Diamond “droplets” however don’t make rainbows.  In order to get a rainbow that exists, and isn’t in a tiny ring right around the sun (where it’s drowned out), the light has to bounce three times inside the droplet.  By then it’s so dim that it’s unlikely anyone could see it.  But if you could: it would form an arc about 50° from the “anti-solar direction” (the direction exactly opposite the sun; where your shadow is).  For comparison, an ordinary rainbow is an arc about 40° around the anti-solar direction.  If it doesn’t make plenty of sense why a rainbow is angle-dependent, why not swing by the first rainbow post?

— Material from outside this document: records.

{"formula": "In3Ga3As4PSb", "sg": "No. 6", "xc": "PET-OMat-S (machine-learned potential)", "formation energy [eV per atom]": -0.23}
{"formula": "GaBAl4N6", "sg": "No. 8", "xc": "PBE+D3", "mean electron effective mass [electron masses]": 0.32}
{"formula": "stishovite (silica)", "sg": "No. 136", "case": "neutral C at an interstitial site (C_i), 24-atom cell, O-rich", "xc": "PBEsol", "formation energy [eV]": 9.32}
{"formula": "CuAl2S4", "case": "neutral Cu vacancy in a sheet, 28-atom cell, from the pure elements", "xc": "PBE+D3", "remark": "doubtful: it includes the strain energy of another functional's geometry", "formation energy [eV]": -0.05}
{"formula": "IrCo2Ga3", "sg": "P4/mmm", "case": "(110) surface, 4.1 Å film", "xc": "PBEsol", "work function [eV]": 4.86}
{"formula": "Co3Ag3Cu3In2Pd", "sg": "P3m1", "xc": "PBE", "density of states within about 0.4 eV of the Fermi level [states/eV per atom]": 0.658, "spin polarisation near the Fermi level [%]": -47.90, "largest spin moment on one atom [μB]": 1.678}
{"formula": "ordered Si0.75Ge0.25O2", "sg": "No. 5", "case": "neutral missing O atom (v_O) (site 3 of 4), 48-atom cell, from the pure elements", "xc": "SevenNet-0+D3(BJ) (machine-learned potential)", "formation energy [eV]": 5.36}
{"formula": "Li6VBr4Cl4", "sg": "No. 139", "xc": "PBEsol", "calculated band gap [eV]": 1.25}
{"formula": "WSTe", "sg": "No. 186", "case": "free-standing 2D crystal, 1 layer", "xc": "LDA", "calculated band gap [eV]": 1.30}
{"formula": "(11-20) ordered PbS0.5Se0.5 surface", "sg": "No. 160", "case": "4.2 Å film", "measured": "bulk PbS0.5Se0.5 (alloy, Fm-3m): band gap = 0.33 eV (300 K)", "xc": "HSE06@PBE", "calculated band gap [eV]": 2.21}
{"formula": "HgCdZn2S4", "sg": "P3m1", "case": "Cu substituting for Zn (site 2 of 2), 1 in 8", "xc": "PBEsol", "lattice constant a [Å]": 3.913, "lattice constant c [Å]": 13.12, "mean distance from the doped site to its 4 nearest neighbours [Å]": 2.302, "change in volume per atom [%]": -1.071}
{"formula": "(0001) InCu3O2 surface", "sg": "No. 166", "case": "16.2 Å film", "xc": "PBEsol", "work function [eV]": 4.61}
{"formula": "Cr2AgTe4", "sg": "No. 141", "xc": "PBEsol", "density of states within about 0.4 eV of the Fermi level [states/eV per atom]": 0.326, "spin polarisation near the Fermi level [%]": 39.53, "largest spin moment on one atom [μB]": 2.905}
{"formula": "MoVSSe3", "sg": "No. 156", "case": "P atom occupying a Se lattice site (P_Se) (site 1 of 3), under -1% of biaxial strain in the (0001) plane, 16.7% P", "xc": "PBE+D3(BJ)", "density of states within about 0.4 eV of the Fermi level [states/eV per atom]": 0.234, "spin polarisation near the Fermi level [%]": -18.65, "net spin moment of the cell [μB]": 0.679, "largest spin moment on one atom [μB]": 0.611}
{"formula": "ordered Mg0.4Cd0.6Te", "sg": "No. 8", "measured": "Mg0.4Cd0.6Te (alloy, F-43m): band gap = 2.35 eV (film, 5 K)", "xc": "HSE06@PBE", "calculated widest gap near the Fermi level [eV]": 1.931, "calculated gap between filled and empty levels [eV]": 1.931}
{"formula": "ScBiO2S", "sg": "No. 187", "case": "neutral missing O atom (v_O) (4-fold site), 30-atom cell, from the pure elements", "xc": "r2SCAN", "formation energy [eV]": 3.69}
{"formula": "GeCSi6", "sg": "No. 8", "xc": "revTPSS", "remark": "doubtful: it includes the strain energy of another functional's geometry", "energy of mixing from GeSi3 and CSi3 in the C2/m structure [meV/atom]": -134.3}
{"formula": "PbAs2Se2Te2", "sg": "No. 166", "case": "free-standing 2D crystal, 1 layer", "xc": "r²SCAN+rVV10", "electron affinity [eV]": 4.44}
{"formula": "ordered Cd0.25Mg0.75Se0.25Te0.5S0.25", "sg": "No. 25", "xc": "PET-MAD-S 1.6 (machine-learned potential)", "shear modulus (Hill average) [GPa]": 16.25, "Young's modulus (Hill average) [GPa]": 43.35, "highest zone-centre vibration of the computed cell [cm⁻¹]": 315.8, "energy of mixing from CdMg3SeTe3 and CdMg3SeS3 in the Pmm2 structure [meV/atom]": 13.97, "Poisson's ratio (Hill average)": 0.334, "longitudinal speed of sound in a polycrystal [km/s]": 4.077}
{"formula": "(010) PtPdSi surface", "sg": "No. 12", "case": "7.9 Å film", "xc": "r2SCAN", "work function [eV]": 5.04}
{"formula": "ordered Zr0.5Hf0.25Ti0.25O2", "sg": "No. 1", "xc": "PBEsol", "calculated band gap [eV]": 3.17}
{"formula": "BaZn2As2", "case": "thin (101)-oriented layer, about 8 Å thick (on the ordered crystal's own axes), with Bi for the outermost As", "xc": "PBEsol", "mean distance to the nearest neighbour [Å]": 2.683, "height between the outermost atoms [Å]": 7.689, "distance from a replaced site to the nearest atom of the rest of the film [Å]": 2.629}
{"formula": "NaNbO3", "sg": "R3m", "measured": "NaNbO3 (Pbcm): volume = 11.88 Å³/atom (diffraction)", "xc": "PBE", "volume [Å³ per atom]": 12.7}
{"formula": "1T-HfSe2", "sg": "P-3m1", "case": "Sn substituting for Hf, 1 in 9", "xc": "PBE+D3(BJ)", "lattice constant a [Å]": 3.737, "lattice constant c [Å]": 6.072, "mean distance from the doped site to its 6 nearest neighbours [Å]": 2.726, "change in volume per atom [%]": 0.770}
{"formula": "(110) B2 ruthenium aluminide surface", "sg": "No. 221", "case": "6.4 Å film", "xc": "PBEsol", "remark": "doubtful: it includes the strain energy of another functional's geometry", "surface energy [J/m²]": 2.50}
{"formula": "ordered BiIn0.5Ga0.5O3", "sg": "No. 146", "case": "Cd atom occupying a Bi lattice site (Cd_Bi) (3-fold site), 1 in 6", "xc": "RPBE+D3", "remark": "doubtful: it includes the strain energy of another functional's geometry", "substitution energy [eV]": 0.35}
{"formula": "BeZn2S2Se", "sg": "P3m1", "xc": "PBEsol", "formation energy [eV per atom]": -0.77}
{"formula": "chalcopyrite-type zinc germanium phosphide", "measured": "volume = 20.05 Å³/atom (diffraction)", "xc": "MACE-MPA-0 (machine-learned potential)", "volume [Å³ per atom]": 20.6}
{"formula": "SiGeO4", "sg": "C2221", "xc": "PBE", "static dielectric constant": 4.8}
{"formula": "AgTaO3", "sg": "R-3c", "case": "(11-20) surface, 10.9 Å film", "xc": "PET-OMat-S (machine-learned potential)", "surface energy [J/m²]": 0.63}
{"formula": "Fe3Co2", "sg": "Fmmm", "case": "(010) surface, 4.0 Å film", "xc": "PET-OMat-S (machine-learned potential)", "surface energy [J/m²]": 2.34}
{"formula": "B2AlAsSb2", "sg": "No. 156", "xc": "PBE0", "calculated widest gap near the Fermi level [eV]": 1.971, "calculated gap between filled and empty levels [eV]": 1.971}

You can figure out where rainbows should be by thinking about how light bounces in a sphere and applying “Snell’s law” (named after the horrifically named “Willebrord Snellius“).  Then you can figure out what direction the light will ultimately go by adding up how much it turns from each interaction.

The set-up for a single-reflection rainbow. The light turns (in the same direction) three times: when entering, reflecting, and leaving.

Turn 1: When light enters the droplet it turns because of “refraction“.  The exact amount is given by Snell’s gross-sounding law.  If the index of refraction of the air is NA and the index of refraction of the water is NW, then: N_A \sin{(\phi)} = N_W \sin{(\theta)}.  It so happens that NA = 1 (well… 1.0003) and NW ≈ 1.3.  NW is slightly different for different colors, which is ultimately what gives rise to rainbows.  It takes a minute or two of pondering, but the light beam will turn to the right by an angle of (\phi - \theta).  First, imagine that \theta is zero, so the beam is pointing straight at the center of the drop.  That’s a turn of angle \phi (by opposite angles).  Now increase \theta and the amount of the turn decreases.  (\phi - \theta).

Turn 2: Since the radius of the droplet is fixed, the path of the light and the radial lines form an isosceles triangle.  There’s another \theta!  Since the incoming and reflected angles have to be the same you get one more \theta.  If the beam were to have come straight back on itself that would’ve been a turn of 180°.  But it falls short of that by 2\theta.  So, the second turn is to the right again by an angle of (180-2\theta).  If there are R reflections then the total turning angle will be R(180-2\theta).

Turn 3: Snell’s did-you-sneeze-or-are-we-talking-about-optics law works the same way forward and backward.  That is; the angles are the same going in or coming out.  So, turn 3 is also by an angle of (\phi-\theta).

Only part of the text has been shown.